One of the United States’ most wanted terrorists and a senior member of a group with strong ties to al-Qaida appeared in the Afghan capital of Kabul late last week.
Khalil al-Rahman Haqqani, who currently has a $5 million bounty on his head for his links to al-Qaida terrorist operations, was seen leading a crowd of worshippers through prayers at Pul-i Khishti mosque in Kabul's old city on Friday.
Khalil is a prominent figure in the Haqqani Network, a militant organisation allied with both the Afghan Taliban and al-Qaida that has been described as the most lethal insurgent group targeting Coalition and Afghan forces in Afghanistan. His nephew is Sirajuddin Haqqani, the leader of the Haqqani Network and a Specially Designated Global Terrorist in the eyes of the U.S. Department of State, who has a $10 million bounty on his head.
The presence of representatives from the notorious group, which has a reputation for ruthlessness and has been accused of some of the most deadly militant attacks in Afghanistan, has rankled fears that the Taliban will be no less brutal in their governance of the country than when they were last in power, between 1996 and 2001. During that time, the Taliban ruled a reign of terror with rife human rights abuses, due to their strict interpretation of Sharia law.
Hours before the Taliban declared the formation of an Islamic Emirate of Afghanistan on Thursday, Khalil and his entourage met with Abdullah Abdullah, the main peace envoy in the ousted government, who later indicated publicly that Khalil had been put in charge of security in Kabul – a move that retired senior British diplomat Ivor Roberts described to Voice of America as akin to a “fox being put in charge of a chicken coop.” Another key leader of the Haqqani Network, Anas Haqqani, also met with Abdullah in Kabul last week alongside a Taliban commander.
Other jihadist leaders and senior Taliban chiefs, including co-founder Mullah Abdul Ghani Baradar, have started appearing in the Afghan capital in recent days as the extremist group works on establishing a new and “inclusive” government.
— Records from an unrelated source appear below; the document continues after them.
Computed values

crystal, space group, case, method, lowest direct HSE06+G0W0 bandgap [eV], minimum direct gap minus fundamental gap (G0W0 on HSE06) [eV], measured
zinc blende indium(III) arsenide, No. 216, start: HSE06, G0W0@HSE06, 0.52, 0.00, "band gap 0.41 eV (12 K, photoluminescence)"
B1 calcium polonide, -, start: HSE06, G0W0@HSE06, 3.14, 0.23, -
Cu2BeSiTe4, I-4, start: HSE06, G0W0@HSE06, 1.84, 0.33, -
orthorhombic tin monotelluride, No. 62, start: HSE06, G0W0@HSE06, 0.87, 0.45, "SnTe (NaCl type, Fm-3m): band gap 0.18 eV (at L)"
CdIn4Sb4Se, R3m, start: HSE06, G0W0@HSE06, 0.31, 0.00, -
tetragonal CrCu2Se4, No. 111, start: HSE06, G0W0@HSE06, 0.97, 0.13, -
Ag2HgGeTe4, I-4, start: HSE06, G0W0@HSE06, 0.69, 0.00, -
trigonal zirconium diselenide, No. 164, start: HSE06, G0W0@HSE06, 1.95, 1.01, smallest direct gap 1.61 eV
DFT results

low-density amorphous InGaZnO4 (4.75 g/cm³), O atom (bonded to 1 In and 2 Ga; 3.74 Å from the defect) at interstitial H (charge -1; as H on metal; nearest metals Zn at 1.7 Å, In at 2.1 Å, Zn at 2.9 Å, In at 2.9 Å and Ga at 3.3 Å) by LAK on r²SCAN geometries (remark: such values missed their lab check; a learned potential made the glass; usually not the lowest form at this charge) → quadrupole coupling C_Q of ¹⁷O 4.94 MHz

Simulation summary

AlBi15O48Sc16 [R3] was studied in r2SCANh, where its calculated band gap including spin-orbit coupling equals 3.75 eV, its D_calc equals 7.22 g/cm3 and its formation energy ΔEcp relative to the most competing phases equals 66 meV atom⁻¹.

Ag4Al8Cu4OTe15 [P1] was studied in HSEsol, where its calculated band gap including spin-orbit coupling equals 1.97 eV, its D_calc equals 5.26 g/cm3 and its formation energy ΔEcp relative to the most competing phases equals 68 meV atom⁻¹.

LDA gives lithium-intercalated graphite (LiC$_{6}$) (remark: doubtful: it includes the strain energy of another functional's geometry) a ΔE$_{f}$ of -0.05 eV per atom.
PBEsol predicts that MgIn$_{2}$CuAl$_{3}$Ge$_{2}$ (space group #38) has a ΔE$_{f}$ of -0.03 eV per atom.
r2SCAN+SOC predicts that TaPt (space group #51) has a ΔE$_{f}$ of -0.66 eV per atom.
r²SCAN predicts that Cd5Hg7S10Se2 (space group Pm) (remark: doubtful) has a ΔE$_{f}$ of -0.44 eV per atom.
PBEsol gives Rb2TlTb3S6 (space group C2/m) a ΔE$_{f}$ of -1.76 eV per atom.
HSE06 gives BaCaPb$_{4}$ (space group #62) a ΔE$_{f}$ of -0.43 eV per atom.
SevenNet-l3i5 (machine-learned potential) gives CsTaAs$_{2}$O$_{8}$ (space group #12) a ΔE$_{f}$ of -1.84 eV per atom.
MACE-MPA-0 (machine-learned potential) predicts that Hf$_{5}$ZrO$_{2}$ (space group #5) has a ΔE$_{f}$ of -1.44 eV per atom.
BEEF-vdW gives CuHg2GaS4 (space group I-4) a ΔE$_{f}$ of -0.35 eV per atom.
LDA predicts that Hg$_{4}$Zn$_{3}$Cd$_{3}$S$_{6}$Te$_{4}$ (space group #8) (remark: doubtful: it includes the strain energy of another functional's geometry) has a ΔE$_{f}$ of -0.38 eV per atom.
mBEEF gives BeZn$_{2}$TeSe$_{2}$ (space group #8) (remark: doubtful: it includes the strain energy of another functional's geometry) a ΔE$_{f}$ of -0.64 eV per atom.
HSE06 predicts that LaPd$_{3}$RhHg (space group #160) (remark: doubtful: it includes the strain energy of another functional's geometry) has a ΔE$_{f}$ of -0.68 eV per atom.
Computed values

| Formula | Symmetry | System | Theory | Mean atomic volume [A^3/atom] | experimental value |
|---|---|---|---|---|---|
| Mg4HfN4 | Cmcm, #63 | - | r²SCAN | 12.9 | - |
| Li4Cu2Te3 | P-3m1 | - | r²SCAN+D4 | 20.6 | - |
| Mg3BeS4 | P-43m, #215 | - | HSEsol | 20.0 | - |
| YIn7N8 | P3m1, #156 | - | r²SCAN+rVV10 | 15.8 | - |
| Mg2ZrAlB8 | P2/m, #10 | - | r²SCAN | 9.7 | - |
| InGaP2 | Pmn21 | - | HSE | 22.9 | - |
| InV7O18 | C2, #5 | - | r²SCAN+U | 21.3 | - |
| La4PdTe4 | P-43m, #215 | nonmagnetic calculation | r²SCAN | 32.1 | - |
| LiGaWMo2O8 | Cm, #8 | - | HSE | 10.2 | - |
| SrCaPbZr3O9 | Pnma, #62 | - | r²SCAN | 13.7 | - |
| Pd5CuHg3 | P63/mcm, #193 | - | r²SCAN | 16.6 | - |
| CsCuAuNbTe4 | Pna21 | - | r²SCAN+rVV10 | 32.7 | - |
| BeI2 | Ibam, #72 | - | HSE06+D3 | 31.9 | volume 34.29 Å³/atom (diffraction) |
| Sn3GeS4 | R3, #146 | - | HSEsol | 22.9 | - |
| CuMg3O4 | I41/acd, #142 | - | r²SCAN+U+rVV10 | 9.3 | - |
| Cd4Te3Se | Pmm2, #25 | - | r²SCAN+rVV10 | 33.0 | - |
| CaAs2O6 | P-31m, #162 | - | HSE | 11.5 | - |
| GaSi4As | Imm2, #44 | - | r²SCAN | 21.0 | - |
| LaIn14As | P4/mmm, #123 | - | r²SCAN+rVV10 | 26.2 | - |
| ScBr3 | R-3 | - | r²SCAN+rVV10 | 29.9 | - |
| Zn3Al2Ge3P8 | P-4, #81 | - | r²SCAN | 20.1 | - |
| Zr3SnO8 | P2, #3 | - | HSE | 12.2 | - |
| YBO3 | R-3c | - | r²SCANh | 11.8 | YBO3 (Cmcm): volume 10.89 Å³/atom (diffraction) |
| YScTi | P63/mmc, #194 | - | r²SCAN | 25.1 | - |
| Ru2HfSi | Fm-3m, #225 | - | r²SCAN+rVV10 | 14.4 | - |
| Tl2Pb4Mg3Ge4S16 | I-42d, #122 | - | HSE | 24.7 | - |
| HgGeS | Pmn21, #31 | - | r²SCAN+rVV10 | 24.5 | - |
| Li3Ti3Ta2Co5Ge5 | R3m, #160 | - | r²SCAN | 13.1 | - |
| GaAlO2 | R-3m, #166 | - | r²SCAN | 10.3 | - |
| PbSi2Se2 | P-3m1, #164 | - | r²SCAN+rVV10 | 25.7 | - |
| MgHf3B8 | Pmmm | - | r²SCAN | 9.8 | - |
| Bi3TeO7 | C2221, #20 | - | r²SCAN | 15.3 | - |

{"formula": "AsCTi₂", "sg": "#194", "case": "nonmagnetic calculation", "xc": "r2SCAN", "volume per atom [Å³ per atom]": 13}
{"formula": "2H-MoS₂", "experimental value": "volume = 17.73 Å³/atom (diffraction)", "xc": "r2SCAN+rVV10", "volume per atom [Å³ per atom]": 18}
{"formula": "BaSrAl4O8", "sg": "P21", "xc": "r2SCAN", "net magnetic moment μ [Bohr magnetons per atom]": 0.0}
{"formula": "lanthanum zinc arsenide LaZn₃As₃", "sg": "#62", "xc": "HSE06", "calculated minimum direct band gap [eV]": 0.58}
{"formula": "cesium sodium aluminum fluoride Cs₂NaAl₃F₁₂", "sg": "#166", "xc": "r2SCAN", "shear elastic modulus [GPa]": 27, "Young's modulus of elasticity [GPa]": 70}
{"formula": "lanthanum thorium silicide LaTh₂Si₆", "sg": "#141", "xc": "r2SCAN", "shear elastic modulus [GPa]": 41, "Young's modulus of elasticity [GPa]": 108}
{"formula": "RhCu₈ intermetallic", "sg": "#139", "case": "(1 1 0) surface", "xc": "r2SCAN", "surface energy per unit area [J/m2]": 1.8}
{"formula": "Fe₃GaAl₂ intermetallic", "sg": "#123", "case": "(1 0 3) surface", "xc": "r2SCAN", "surface energy per unit area [J/m2]": 1.5}
{"formula": "MnRuGa₂ intermetallic", "sg": "#123", "xc": "r2SCAN", "shear elastic modulus [GPa]": 63, "Young's modulus of elasticity [GPa]": 167}
{"formula": "AgMg2AlSe4", "sg": "Pmn21", "xc": "r2SCAN", "net magnetic moment μ [Bohr magnetons per atom]": 0.0}
{"formula": "ordered Hg₀.₅Zn₀.₅Te₀.₂₅S₀.₇₅", "sg": "#5", "xc": "G0W0 from r2SCAN (with r2SCAN's spin-orbit coupling added)", "smallest direct bandgap in single-shot GW (G₀W₀) with spin–orbit effects [eV]": 1.35, "calculated minimum direct gap minus fundamental gap from G0W0 with spin-orbit coupling [eV]": 0.00}
{"formula": "yttrium hafnium nitride Y₂Hf₂N₃", "sg": "#12", "xc": "r2SCAN", "calculated band gap Eg [eV]": 0.0}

The presence of individuals from the Haqqani Network, however, also raises the prospect of foreign jihadist groups like al-Qaida being welcomed back into Afghanistan, in direct contravention of promises made by Taliban leaders last year to “not allow any of its members, other individuals or groups, including al-Qaida, to use the soil of Afghanistan to threaten the security of the United States and its allies.”
A report from the United Nations Security Council in June stated that the Haqqani Network “is the primary liaison between the Taliban and al-Qaida,” and that “Within the Taliban structure, the [group] remains the Taliban’s most combat-ready forces.” The groups’ appearance in Kabul has thus dented confidence in the Taliban’s claims of embracing a more moderate style of leadership.
“I thought from the PR point of view, the Taliban was being a bit smarter than that,” Roberts told Voice of America. “Instead, they're putting forward the worst elements of their loose coalition, which sends a terrible signal to women, girls and civil society. And I think it increases the possibility of Afghanistan becoming a breeding ground for international terrorism again.”
Afghan officials familiar with the talks being held in Kabul said that the Taliban won't make announcements on the government until August 31, which is the deadline for the foreign troop withdrawal, Al Jazeera reported. One unnamed Taliban official told Reuters that while the new government structure would not be a democracy by Western definitions, “it will protect everyone’s rights.”
Meanwhile, as its leaders hold talks in the capital, the Taliban claim to have deployed “hundreds” of armed fighters north to the mountainous Panjshir Valley, one of the few parts of Afghanistan not yet controlled by the group and a stronghold of the Northern Alliance, a resistance militia that is taking up arms in defiance of the Taliban.
“Hundreds of Mujahideen of the Islamic Emirate are heading towards the state of Panjshir to control it, after local state officials refused to hand it over peacefully,” the Taliban wrote on its Arabic Twitter account on Sunday. Ahmad Massoud, the leader of the Northern Alliance, told Reuters that while he hoped to hold talks peacefully with the Taliban, his forces were ready to fight.
“We want to make the Taliban realise that the only way forward is through negotiation,” he said. “We do not want a war to break out.”
Speaking of his supporters, however – a band of resistance fighters made up from the remnants of regular army units and special forces as well as local militia fighters – Massoud said “They want to defend, they want to fight, they want to resist against any totalitarian regime.”
“There are many other people from many other provinces who are seeking refuge in the Panjshir valley who are standing with us and who do not want to accept another identity for Afghanistan.”